STI falls as traders eye key Fed testimony

Sentiment will be hurt if Jerome Powell signals a more aggressive monetary tightening policy

It was downhill from the second half of the trading session for the Singapore bourse as investors stayed light ahead of a significant risk event - US Fed chairman Jerome Powell's inaugural semi-annual monetary policy testimony to Congress.

After trending upwards for much of the first-half session, the key Straits Times Index (STI) buckled on cautious sentiment and closed lower by 15.46 points or 0.4 per cent to 3,540.39, which nearly pushed the index into negative territory for the month.

Just one day shy of wrapping up February's trading, the STI is up 0.2 per cent for the month.

Elsewhere in the region, bourses put on a mixed showing.
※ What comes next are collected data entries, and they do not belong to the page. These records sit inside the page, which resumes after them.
O 12.246 8.525 4.086
In 4.221 12.649 4.134
O 1.441 5.878 4.245
In 4.531 2.857 4.297
O 11.375 5.503 4.705
O 12.642 11.144 4.672
O 3.104 1.333 4.84
O 4.442 10.03 4.852
O 0.338 3.305 5.019
O 7.303 8.816 5.161
O 2.416 11.781 5.19
O 9.484 3.121 5.634
Zn 8.13 7.158 5.589
Ga 7.896 10.552 5.647
In 7.632 1.654 5.841
In 11.559 2.438 5.77
O 5.997 2.907 5.759
O 9.99 7.54 5.801
O 3.653 4.16 5.921
Zn 12.667 9.579 5.913
In 1.6 4.755 6.015
In 5.538 5.204 5.993
O 1.398 8.672 6.026
Zn 5.532 8.998 6.001
Zn 2.855 9.957 5.957
Ga 12.721 12.582 5.983
O 7.562 5.458 6.12
O 4.971 12.878 6.105
O 11.087 0.388 6.19
O 4.959 7.182 6.242
O 9.627 10.445 6.248
O 7.895 12.669 6.335
Ga 11.401 6.375 6.357
In 2.867 0.138 6.683
O 0.833 0.731 6.743
O 0.005 5.741 7.003
O 11.982 8.193 7.179
O 6.673 10.473 7.213
O 12.662 11.152 7.207
Ga 6.255 12.275 7.233
In 8.764 4.332 7.309
In 9.834 12.224 7.299
O 3.918 9.281 7.543
In 10.039 8.843 7.63
O 10.453 5.467 7.725
O 8.026 2.437 7.756
O 11.936 2.674 7.866
Ga 4.22 7.319 7.909
In 0.743 7.598 7.885
In 3.981 3.458 8.046
O 1.919 4.016 7.95
O 3.115 1.558 8.184
O 4.939 5.376 8.177
In 0.914 2.184 8.271
O 8.145 8.176 8.291
O 2.537 6.774 8.382
O 3.008 12 8.487
O 6.526 0.074 8.813
O 10.423 10.624 8.847
O 9.394 0.203 9.017
In 11.941 4.708 8.968
Ga 3.699 10.368 8.997
Ga 12.24 11.078 8.978
Ga 6.877 1.866 9.055
In 6.743 9.347 9.248
O 8.075 5.003 9.301
O 5.569 3.077 9.357
In 10.875 1.518 9.491
O 5.28 7.722 9.457
O 12.228 12.863 9.524
O 0.021 6.491 9.629
Zn 8.876 6.874 9.618
Ga 3.02 0.34 9.76
In 1.87 5.298 9.802
O 10.443 7.951 9.776
O 5.311 10.75 9.835
O 10.401 3.502 9.93
In 6.126 5.75 9.884
O 13.057 9.719 9.909
Zn 7.998 12.322 9.931
O 0.322 3.631 10.02
O 1.335 1.16 10.087
O 2.835 9.316 10.201
O 2.956 3.531 10.476
Zn 9.84 9.704 10.547
O 7.856 2.165 10.642
Ga 8.742 3.805 10.585
O 8.058 10.445 10.627
O 4.484 0.939 10.72
Zn 3.821 7.888 10.976
In 12.187 7.984 10.995
O 7.552 6.976 11.067
Ga 13.046 0.249 11.167
Ga 1.487 2.756 11.295
O 2.808 12.092 11.251
In 4.732 2.946 11.398
O 2.639 6.363 11.435
In 1.507 10.277 11.412
In 5.001 12.11 11.438
O 11.471 1.285 11.616
O 5.408 4.908 11.604
O 7.113 12.772 11.664
O 0.09 11.751 12.07
O 10.841 9.291 12.209
Ga 7.434 1.39 12.308
O 8.463 4.392 12.267
O 12.283 6.285 12.267
O 1.005 1.261 12.537
O 0.713 8.566 12.492
Ga 8.02 6.149 12.616
O 4.899 7.832 12.569
O 1.01 3.892 12.703
In 7.984 11.163 12.8
O 9.974 11.855 12.767
In 1.175 6.481 12.885
O 5.703 10.675 12.919
Ga 10.408 0.521 12.982
O 6.034 2.271 13.023
Zn 11.705 10.869 13.004

A periodic cell (Ga24HIn36O101Zn12, charge +1), relaxed in r2SCAN:
174
Lattice="13.0718 0 0 0 13.0718 0 0 0 13.0718" pbc="T T T"
O 6.164 2.239 0.02
In 1.059 6.658 0.028
In 2.259 12.781 0.245
O 9.008 1.549 0.333
O 2.308 10.695 0.285
O 3.619 2.659 0.369
In 12.635 2.659 0.411
O 9.473 6.653 0.423
Ga 5.977 8.897 0.42
O 4.451 13.002 0.376
O 11.038 3.919 0.514
Ga 11.09 5.746 0.515
Zn 9.715 8.555 0.588
O 7.827 9.218 0.651
Zn 9.191 3.431 0.774
O 6.547 6.163 0.852
Ga 1.05 9.686 1.119
O 11.741 0.922 1.238
Ga 4.877 1.571 1.19
Ga 2.344 3.647 1.282
Ga 5.496 11.767 1.343
O 3.327 5.424 1.444
H 2.637 6.158 1.387
O 7.243 12.303 1.423
O 12.61 10.686 1.66
O 0.595 3.212 2.201
O 11.734 6.129 2.206
O 5.671 8.793 2.248
O 1.988 0.167 2.288
O 8.616 4.021 2.53
O 9.842 9.026 2.538
O 4.288 11.171 2.535
In 7.166 5.49 2.723
O 5.129 1.123 2.943
O 1.821 9.677 2.85
Ga 11.423 0.668 3.038
In 7.672 9.077 3.027
O 3.002 3.393 3.056
Ga 4.065 9.295 3.127
O 10.271 12.325 3.06
Zn 8.288 12.686 3.066
In 11.196 10.417 3.248
In 12.62 4.633 3.441
O 3.242 7.614 3.406
In 1.11 11.681 3.358
O 8.316 7.007 3.464
O 11.043 2.42 3.618
In 10.508 7.178 3.643
In 1.464 1.869 3.706
In 3.481 5.572 3.678
Ga 9.256 2.882 3.788
O 5.514 4.858 3.782
O 8.166 1.396 3.896
O 7.641 11.04 3.878
In 1.165 7.913 3.969
O 12.973 0.467 4.061
O 1.291 5.788 4.147
O 12.191 8.506 4.053
In 4.223 12.447 4.153
In 4.575 2.685 4.316
O 12.596 11.118 4.657
O 11.259 5.472 4.791
O 4.397 9.97 4.798
O 3.114 1.236 4.86
O 0.292 3.257 5.073
O 2.352 11.684 5.128
O 7.269 8.826 5.165
O 3.529 4.495 5.535
Zn 8.054 7.153 5.617
Ga 7.86 10.573 5.643
O 9.467 3.119 5.659
In 11.522 2.433 5.831
O 9.929 7.547 5.809
In 7.624 1.671 5.885
O 5.86 2.849 5.931
Zn 12.604 9.571 5.903
Zn 2.804 9.893 5.915
O 1.348 8.626 6.01
Zn 5.506 8.981 6.007
Ga 12.685 12.575 5.952
In 1.491 4.747 6.072
In 5.57 5.076 6.064
O 7.58 5.424 6.15
O 4.933 12.761 6.126
O 11.054 0.398 6.175
O 4.976 7.112 6.197
O 9.612 10.452 6.204
O 7.861 12.67 6.344
Ga 11.356 6.408 6.411
In 2.837 0.068 6.66
O 0.817 0.703 6.723
O 13.04 5.755 7.077
O 11.946 8.203 7.184
O 6.659 10.45 7.231
O 12.599 11.152 7.192
In 9.809 12.226 7.295
Ga 6.241 12.256 7.275
In 8.816 4.341 7.355
O 3.905 9.236 7.479
In 9.978 8.854 7.622
O 8.068 2.433 7.788
O 10.444 5.537 7.817
Ga 4.192 7.271 7.847
O 11.946 2.71 7.932
O 1.98 3.954 7.936
In 0.728 7.66 7.937
O 4.892 5.266 8.148
O 3.135 1.494 8.182
In 0.909 2.153 8.244
O 8.092 8.111 8.273
In 3.979 3.366 8.384
O 2.523 6.746 8.382
O 2.927 11.962 8.461
O 10.36 10.648 8.849
O 6.524 0.041 8.865
Ga 3.652 10.344 8.925
O 9.364 0.22 9.017
In 11.966 4.763 9.04
Ga 12.183 11.12 8.971
Ga 6.985 1.811 9.118
In 6.713 9.312 9.238
O 8.101 4.994 9.335
O 5.233 7.657 9.413
In 10.835 1.543 9.528
O 5.72 3.066 9.483
O 12.227 12.903 9.518
Zn 8.865 6.867 9.641
Ga 3.003 0.316 9.745
O 0.054 6.585 9.696
In 6.146 5.702 9.812
O 10.393 7.983 9.766
O 5.237 10.68 9.829
In 1.895 5.382 9.908
O 12.988 9.763 9.922
Zn 8.038 12.273 9.943
O 10.44 3.552 9.99
O 1.344 1.229 10.096
O 0.403 3.777 10.136
O 2.682 9.294 10.069
O 3.067 3.563 10.491
Zn 9.787 9.716 10.55
Ga 8.775 3.821 10.644
O 8.005 10.419 10.637
O 4.49 0.924 10.696
O 8.001 2.118 10.688
Zn 3.776 7.985 10.858
In 12.121 8.042 10.998
O 7.487 6.977 11.075
Ga 13.054 0.318 11.158
O 2.799 12.123 11.204
Ga 1.559 2.833 11.331
In 1.484 10.377 11.346
In 5.029 12.095 11.408
In 4.829 2.849 11.491
O 11.502 1.348 11.633
O 5.47 4.837 11.555
O 2.735 6.413 11.575
O 7.14 12.764 11.661
O 0.085 11.835 12.098
O 10.771 9.317 12.226
O 8.428 4.389 12.321
O 12.204 6.373 12.288
Ga 7.545 1.345 12.35
O 1.052 1.369 12.54
O 4.794 7.995 12.507
Ga 7.901 6.13 12.637
O 0.596 8.768 12.591
O 9.977 11.904 12.743
O 1.234 4.008 12.835
In 7.995 11.167 12.825
In 4.598 6.009 12.929
O 5.72 10.667 12.897
Ga 10.485 0.549 13.017
Zn 11.674 10.902 12.959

China's Shanghai Composite snapped six straight sessions of gains and fell 1.13 per cent, while Hong Kong's Hang Seng slipped 0.7 per cent.

Japan's Nikkei 225 climbed 1.07 per cent, while Australia's ASX 200 extended gains for the fifth straight session, this time by 0.2 per cent.

The mixed showing in the region follows overnight gains on Wall Street, with both the Dow and the S&P 500 extending their winning streak to a third straight session as concerns eased over inflation.

As the Fed's monetary policy report to Congress last Friday did not offer fresh cues - broad improvement in the US economy, inflation pickup towards end of last year while labour costs were not increasing rapidly - Maybank FX Research said even more attention will be focused on Mr Powell's testimony, chiefly whether he will raise rates at a faster pace than last year.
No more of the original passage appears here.